What you will do:
Using the text on the email app design, answer these three questions, one per line and numbered to match.
1. Which site inspired the graph that supports orientation?
2. In which direction does the user swipe to open the right drawer?
3. What can large screens show instead of the right context drawer?

Document excerpt:
+ + + + + + +
Calendar & Addressbook
We talked also in short about the calendar app. Ideas will be presented later to not overload this posting.
Requirements are essential for products. But since people tend to not read walls of text- and because it’s often not easy to follow the ideas, it makes sense to visualize with simple mockups.
Multiple level of details
Figure 1: Several level of detail in order to support both a fast overview as well as having a preview and a full-size read mode. The figures also illustrate the idea to add graphical guidance a la GitHub.
The probably most shining feature is the graph supporting the orientation. It is inspired by GitHub with the idea to flatten the current system of reply indention. If Alice communicates with Bob there would be a straight line. And if John joins and “branches” the discussion this would be illustrated respectively.
Threads are identified by the topic, highlighted in blue here. With the goal to show as many (incoming) emails as possible we start from the left with the highly condensed view that lists sender and time of the email. Items expand on selection (indicated also by a bigger sign in the graph) providing a quick preview. The actual email address is shown here for security reasons. If the user touches the item once again the app provides inline access with almost the complete functionality. However, from time to time it might be necessary to read the message in full size with for example all HTML features, as illustrated in the right picture.
By the way, the bottom panel with the red cross is a placeholder for global plasma functions on mobiles.
Context relevant functions are located in the right drawer. It opens when the user swipes from right to left offering all functions with the current list as well as the selected item. If the user wants to have quick access to a particular function, such as reply (reply to all in case of mobiles) and delete, these features may be selected for having them at the handle, which is shown on slid sideways. The user can decide what he or she wants to have there but with a limit to a few functions only (here two).
Access to global functions, i.e. compose for email, and other modules are available in the left, global drawer. And there is also a core feature of the email app: Dynamically combined filters.
Normal email programs work with a couple of fix folders like inbox, sent, and trash plus user-defined folders. But reading an email in a conversation without reference to own contributions is weird. And using predefined folders is also somewhat outdated. The idea is to have filters like “all incoming unread messages” (replacing the inbox), “emails with reference to KDE in the header or sent from *@kde.org” (replacing personal folders). The creation of those filters (like smart folders in the Mac OS world and also similar to the stored search in the current KMail) could be done on the desktop for convenience. The mobile app provides checkboxes to have any combination of those filters.
Form factors and orientation
Different form factors like in rotated orientation or in case of a larger displays have to be taken into consideration. While the number of shown emails is reduced it is possible to read the content of the selected item, at least in terms of the preview.
With more size the screen may get organized like in conventional email applications. The left, global drawer (aka sidebar in desktop apps) offers navigational and global features (still providing access to dynamic filters), there is an overview of all emails (here with more information compared to the mobile version), and the details below. Large screens makes it also possible to show a toolbar with labeled buttons instead of the right context drawer.
+ + + + + + +
Dataset content:
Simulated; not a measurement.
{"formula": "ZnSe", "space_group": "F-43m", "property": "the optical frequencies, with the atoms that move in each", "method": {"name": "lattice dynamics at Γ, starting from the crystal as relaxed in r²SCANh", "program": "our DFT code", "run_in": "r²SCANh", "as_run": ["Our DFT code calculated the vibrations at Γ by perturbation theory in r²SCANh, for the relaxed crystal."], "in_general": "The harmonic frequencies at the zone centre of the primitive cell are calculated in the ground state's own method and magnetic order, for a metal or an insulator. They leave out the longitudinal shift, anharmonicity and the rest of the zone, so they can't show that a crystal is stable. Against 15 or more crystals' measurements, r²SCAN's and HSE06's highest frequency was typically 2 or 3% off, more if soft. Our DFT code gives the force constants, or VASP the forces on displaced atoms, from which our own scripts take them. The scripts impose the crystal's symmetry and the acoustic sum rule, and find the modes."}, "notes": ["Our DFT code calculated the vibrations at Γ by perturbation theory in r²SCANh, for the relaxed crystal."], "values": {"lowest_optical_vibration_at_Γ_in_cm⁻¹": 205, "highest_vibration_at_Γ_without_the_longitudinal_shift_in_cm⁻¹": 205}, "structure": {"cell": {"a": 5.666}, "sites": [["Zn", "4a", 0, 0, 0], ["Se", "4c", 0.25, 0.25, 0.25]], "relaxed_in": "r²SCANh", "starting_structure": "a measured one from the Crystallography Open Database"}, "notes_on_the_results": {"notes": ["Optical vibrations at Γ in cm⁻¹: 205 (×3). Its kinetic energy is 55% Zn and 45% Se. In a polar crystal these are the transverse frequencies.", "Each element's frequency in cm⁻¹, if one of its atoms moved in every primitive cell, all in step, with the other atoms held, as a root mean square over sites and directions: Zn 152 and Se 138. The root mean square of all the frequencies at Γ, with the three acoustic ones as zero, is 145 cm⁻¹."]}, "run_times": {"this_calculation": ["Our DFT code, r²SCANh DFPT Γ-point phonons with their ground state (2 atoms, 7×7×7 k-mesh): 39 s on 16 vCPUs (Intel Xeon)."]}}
+ + + + + + +
Exercise output:
1. GitHub
2. From right to left
3. A toolbar with labeled buttons